• **Instructions to follow**
The reply must return each line of the data exactly.

• **Collected data**
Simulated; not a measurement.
{"formula": "Ba6Ag3O", "space_group": "Cmc2_1", "property": "plasma frequency and Fermi velocity", "method": {"name": "r²SCAN", "program": "The DFT code and BoltzTraP2 26.3.1", "known_error": "In our tests on 28 metals, its plasma frequencies missed the measured ones by 13% in the median and were mostly too high, most of all in the magnets Fe and FeSn, at 1.7 and 2.6 times the measured."}, "notes": ["BoltzTraP2 interpolated the bands from 832 irreducible k-points. The sums over the Fermi surface are at 300 K, without spin–orbit coupling. The plasma frequency is Drude's, unscreened. All electrons are taken to have one mean free path λ, which isn't calculated. Correlations that make electrons heavier are left out."], "values": {"plasma_frequency_eV": 1.32, "rms_fermi_velocity_1e5_m_per_s": 1.76, "resistivity_times_mean_free_path_1e-16_ohm_m2": 54.9, "lowest_plasma_frequency_eV": 1.23, "highest_plasma_frequency_eV": 1.39, "resistivity_times_mean_free_path_along_best_axis_1e-16_ohm_m2": 51.6, "resistivity_times_mean_free_path_along_worst_axis_1e-16_ohm_m2": 58.6}, "structure": {"cell": {"a": 12.992, "b": 16.459, "c": 7.857}, "sites": [["Ba", "4a", 0, 0.0549, 0], ["Ba", "4a", 0, 0.2193, 0.4032], ["Ba", "8b", 0.1528, 0.2662, 0.9429], ["Ba", "8b", 0.1661, 0.4776, 0.4211], ["Ag", "4a", 0, 0.3926, 0.7008], ["Ag", "8b", 0.1674, 0.1037, 0.6436], ["O", "4a", 0, 0.2024, 0.0831]], "relaxed_in": "r²SCAN", "starting_structure": "a calculated one from the Alexandria database"}, "ground_state": {"method": "r²SCAN", "program": "dft", "energy_above_hull_meV_per_atom": 43, "magnetic_order": "none"}, "notes_on_the_results": {"notes": ["The plasma frequency is 1.39 eV along b, 1.34 along c and 1.23 along a, with a root mean square of 1.32. On their own k-mesh, these sums have 0.91 states per eV and atom at the Fermi level.", "The resistivity times λ is 51.6 × 10⁻¹⁶ Ω m² along b, 54.9 along c and 58.6 along a, with a harmonic mean of 54.9."]}, "run_times": {"this_property": ["r²SCAN single point with band energies, 9 runs (20 atoms, 54 k-points): from 20 s (bands at 24 k-points) to 3.3 min (bands at 832 k-points) on 16 vCPUs, summing to 16 min.", "BoltzTraP2, band interpolation and Boltzmann transport, 5 runs (20 atoms, 10 bands): from 2 s (24 irreducible k-points) to 6 s (832 irreducible k-points) on 4 vCPUs (Intel Xeon), summing to 16 s.", "Together these used 4.2 vCPU-hours."]}}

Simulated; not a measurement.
{"formula": "La2Ni4Ga5", "space_group": "Fmmm", "property": "Bader charges", "method": {"name": "r²SCAN, with Bader's analysis of the density", "program": "our DFT code", "known_error": "In our tests on over 100 crystals, our DFT code's and VASP's mean charges of an element differed by 0.01 e in the median, and by about 0.3 e at most, in perchlorates, where our DFT code's match a calculation with all the electrons."}, "notes": ["A Bader charge is not an oxidation state: in a salt it's usually smaller, and in an alloy it also counts how the atoms share the space.", "Our own script averages the atoms' charges, and gives any maximum of the density on a bond between two like atoms of a non-metal or metalloid to those atoms.", "Electrons between the atoms, as in an electride, count as an atom's unless the density has a maximum there."], "structure": {"cell": {"a": 5.331, "b": 9.355, "c": 15.126}, "sites": [["La", "8i", 0, 0, 0.363], ["Ni", "16m", 0, 0.1534, 0.1307], ["Ga", "4a", 0, 0, 0], ["Ga", "8e", 0.25, 0.25, 0], ["Ga", "8f", 0.25, 0.25, 0.25]], "relaxed_in": "r²SCAN", "starting_structure": "a calculated one from the Alexandria database"}, "values": {"mean_charges_e": {"La": 1.46, "Ni": -0.55, "Ga": -0.15}, "mean_basin_volumes_Å3": {"La": 21.6, "Ni": 15.7, "Ga": 16.6}}, "ground_state": {"method": "r²SCAN", "program": "our DFT code", "energy_above_hull_meV_per_atom": 55, "magnetic_order": "none"}, "run_times": {"this_property": ["Our DFT code, r²SCAN single point with Bader charges (11 atoms, 480 k-points): 46 s on 4 vCPUs (AMD EPYC)."]}}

• **Reply**
Simulated; not a measurement.
{"formula": "Ba6Ag3O", "space_group": "Cmc2_1", "property": "plasma frequency and Fermi velocity", "method": {"name": "r²SCAN", "program": "The DFT code and BoltzTraP2 26.3.1", "known_error": "In our tests on 28 metals, its plasma frequencies missed the measured ones by 13% in the median and were mostly too high, most of all in the magnets Fe and FeSn, at 1.7 and 2.6 times the measured."}, "notes": ["BoltzTraP2 interpolated the bands from 832 irreducible k-points. The sums over the Fermi surface are at 300 K, without spin–orbit coupling. The plasma frequency is Drude's, unscreened. All electrons are taken to have one mean free path λ, which isn't calculated. Correlations that make electrons heavier are left out."], "values": {"plasma_frequency_eV": 1.32, "rms_fermi_velocity_1e5_m_per_s": 1.76, "resistivity_times_mean_free_path_1e-16_ohm_m2": 54.9, "lowest_plasma_frequency_eV": 1.23, "highest_plasma_frequency_eV": 1.39, "resistivity_times_mean_free_path_along_best_axis_1e-16_ohm_m2": 51.6, "resistivity_times_mean_free_path_along_worst_axis_1e-16_ohm_m2": 58.6}, "structure": {"cell": {"a": 12.992, "b": 16.459, "c": 7.857}, "sites": [["Ba", "4a", 0, 0.0549, 0], ["Ba", "4a", 0, 0.2193, 0.4032], ["Ba", "8b", 0.1528, 0.2662, 0.9429], ["Ba", "8b", 0.1661, 0.4776, 0.4211], ["Ag", "4a", 0, 0.3926, 0.7008], ["Ag", "8b", 0.1674, 0.1037, 0.6436], ["O", "4a", 0, 0.2024, 0.0831]], "relaxed_in": "r²SCAN", "starting_structure": "a calculated one from the Alexandria database"}, "ground_state": {"method": "r²SCAN", "program": "dft", "energy_above_hull_meV_per_atom": 43, "magnetic_order": "none"}, "notes_on_the_results": {"notes": ["The plasma frequency is 1.39 eV along b, 1.34 along c and 1.23 along a, with a root mean square of 1.32. On their own k-mesh, these sums have 0.91 states per eV and atom at the Fermi level.", "The resistivity times λ is 51.6 × 10⁻¹⁶ Ω m² along b, 54.9 along c and 58.6 along a, with a harmonic mean of 54.9."]}, "run_times": {"this_property": ["r²SCAN single point with band energies, 9 runs (20 atoms, 54 k-points): from 20 s (bands at 24 k-points) to 3.3 min (bands at 832 k-points) on 16 vCPUs, summing to 16 min.", "BoltzTraP2, band interpolation and Boltzmann transport, 5 runs (20 atoms, 10 bands): from 2 s (24 irreducible k-points) to 6 s (832 irreducible k-points) on 4 vCPUs (Intel Xeon), summing to 16 s.", "Together these used 4.2 vCPU-hours."]}}

Simulated; not a measurement.
{"formula": "La2Ni4Ga5", "space_group": "Fmmm", "property": "Bader charges", "method": {"name": "r²SCAN, with Bader's analysis of the density", "program": "our DFT code", "known_error": "In our tests on over 100 crystals, our DFT code's and VASP's mean charges of an element differed by 0.01 e in the median, and by about 0.3 e at most, in perchlorates, where our DFT code's match a calculation with all the electrons."}, "notes": ["A Bader charge is not an oxidation state: in a salt it's usually smaller, and in an alloy it also counts how the atoms share the space.", "Our own script averages the atoms' charges, and gives any maximum of the density on a bond between two like atoms of a non-metal or metalloid to those atoms.", "Electrons between the atoms, as in an electride, count as an atom's unless the density has a maximum there."], "structure": {"cell": {"a": 5.331, "b": 9.355, "c": 15.126}, "sites": [["La", "8i", 0, 0, 0.363], ["Ni", "16m", 0, 0.1534, 0.1307], ["Ga", "4a", 0, 0, 0], ["Ga", "8e", 0.25, 0.25, 0], ["Ga", "8f", 0.25, 0.25, 0.25]], "relaxed_in": "r²SCAN", "starting_structure": "a calculated one from the Alexandria database"}, "values": {"mean_charges_e": {"La": 1.46, "Ni": -0.55, "Ga": -0.15}, "mean_basin_volumes_Å3": {"La": 21.6, "Ni": 15.7, "Ga": 16.6}}, "ground_state": {"method": "r²SCAN", "program": "our DFT code", "energy_above_hull_meV_per_atom": 55, "magnetic_order": "none"}, "run_times": {"this_property": ["Our DFT code, r²SCAN single point with Bader charges (11 atoms, 480 k-points): 46 s on 4 vCPUs (AMD EPYC)."]}}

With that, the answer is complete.